The lack of empirical evidence showing that brokers lead investors into bad investments because they want the commissions from those products is making it a challenge for supporters of a uniform fiduciary duty to convince lawmakers that there is a problem
DEC 08, 2011
The lack of empirical evidence showing that brokers lead investors into bad investments because they want the commissions from those products is making it a challenge for supporters of a uniform fiduciary duty to convince lawmakers that there is a problem. “Do you have anything other than anecdotal examples — hard factual data — to show that the suitability standards have been dis-serving to those served by broker-dealers?” asked Rep. Scott Garrett, R-N.J., chairman of the House Financial Services subcommittee that held a hearing last week on financial adviser regulation. Witnesses who support requiring brokers to meet a tougher fiduciary standard, one that requires they act in the best interests of their client, had little to offer. Brokers follow a less stringent suitability standard that requires them to recommend only those financial products that satisfy a client's investment needs. “There [are] survey data that clearly show investors are satisfied,” but consumers don't know what they need to know, said Barbara Roper, investor protection director for the CFA. “If they don't know that another product offers much better benefits than the one they were sold, why should they be dissatisfied?” Ms.
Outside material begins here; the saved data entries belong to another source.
Simulation summary

According to BLYP+D3(BJ), HgO in P3221 (+3% biaxial strain in the (11-20) plane) has a strain energy per atom of 5.882 meV per atom and a mean biaxial stress (tension positive) of 1.765 GPa.

According to MACE-MPA-0 (machine-learned potential), tetragonal NPdSc₃ in I4/mcm has a lowest zone-centre optic mode frequency (negative when imaginary) of -62.31 cm-1.

At the HSE06 level, monoclinic Be₂Bi₃SbSi₂ in C2 shows an enthalpy of formation of 0.21 eV per atom.

According to r²SCAN, orthorhombic CaMg₂S₃ in Immm has an electron band mass of 0.46 m₀.

At the r²SCAN level, rhombohedral GaInPSb in R3m shows an a-axis length of 4.249 Å, a length of lattice vector c of 41.97 Å, a mass density of 5.120 g/cm^3 and a ⟨d_NN⟩ of 2.536 Å.

According to mBEEF, Sr2ZnSe2F2 in P-4m2 has a cell volume per atom of 21.3 Å³ per atom.

At the optB88-vdW level, tetragonal AgPt₂Sc in P4/mmm shows a cell volume per atom of 17.2 Å³ per atom.

At the r²SCAN level, ZrCuAg2 in I-4m2 shows an enthalpy of formation of 0.01 eV per atom.

At the PET-OMat-S (machine-learned potential) level, orthorhombic HgS₃SeZn₃ in Pmm2 shows an enthalpy of formation of -0.61 eV per atom.

At the HSE06+BSE level, cubic carbon (C) in Fd-3m (+1.2% uniaxial strain parallel to [111]) shows a n at 589 nm including e–h interaction of 2.523. Experiment gives unstrained C (diamond, Fd-3m) a refractive index of 2.417 (visible light).

At the MACE-MPA-0 (machine-learned potential) level, tetragonal Co₆MoNb in P4/mmm shows an enthalpy of formation of -0.03 eV per atom.

At the MS2 level, orthorhombic TaVW₂ in Imm2 shows a mean density of states in a window of roughly ±0.2 eV centred on E_F of 0.763 states/eV per atom and a mean Fermi speed of 5.056 10⁵ m/s.

At the r²SCAN level, rhombohedral Cu₂GaSr in R-3m shows a ρ(300 K) of 14.4 uOhm cm.

According to r²SCAN+rVV10, rhombohedral CoMoRu₄ in R3 (ε_biax = +0.8% in the (0001) plane) has a mean density of states in a window of roughly ±0.2 eV centred on E_F of 1.155 states/eV per atom, a strain energy per atom of 3.101 meV per atom and a mean biaxial stress (tension positive) of 4.641 GPa.

At the HSEsol level, CoRh3Sn8 in P422 shows a cell volume per atom of 18.5 Å³ per atom.

At the LC-ωPBE level, rhombohedral Cl₂NNa₅ in R-3m shows a theoretical VBM–CBM gap of 5.34 eV.

According to PBEsol+SOC, LaMn2Al2C in P4/mmm (remark: doubtful: the result may owe much to the strain of another method's geometry) has a mean density of states in a window of roughly ±0.4 eV centred on E_F of 0.592 states/eV per atom and a max. atomic spin moment m_s of 1.168 μB.

At the r²SCAN level, Al6WO12 in R-3 (at 4 GPa) (remark: without LO-TO splitting) shows a highest optical phonon frequency at Γ of 915 cm-1.

At the HSE06 level, orthorhombic InIr₂Y₂ in Immm (ε_biax = -1.5% in the (100) plane) (remark: without LO-TO splitting) shows a highest optical phonon frequency at Γ of 196 cm-1.

According to r²SCAN0, tetragonal PbSSeSr in P4/mmm has a theoretical smallest valence-to-conduction band gap at the same k-point of 2.280 eV.

According to BEEF-vdW, monoclinic Ba₂Ge₃Rh₂Si₃ in C2 has a cell volume per atom of 20.8 Å³ per atom.

At the r²SCAN level, tetragonal HgKLiS₂ in I-4m2 shows a cell volume per atom of 23.3 Å³ per atom.

At the PBEsol level, rhombohedral Cs₅CuSb₂ in R-3m shows an electron band mass of 0.20 m₀.

According to GFN1-xTB (tight binding), trigonal Al₃AsInP₃ in P3m1 (at the lattice parameters of InGa₃P₃As) has a lowest zone-centre optic mode frequency (negative when imaginary) of 44.33 cm-1.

Roper said she encouraged the Securities and Exchange Commission to pursue such data in the report it issued in January that recommended a regulation to improve protection of investors confused by differing standards of care between advisers and brokers. “It's not that you can't get it, but it's not there,” Ms. Roper said. “There is evidence that could be collected and should be collected.” Studies show that the single factor that most determines an investor's long-term performance is cost, which is considered under a fiduciary standard and is not under a suitability standard, she told the panel. Email Liz Skinner at [email protected]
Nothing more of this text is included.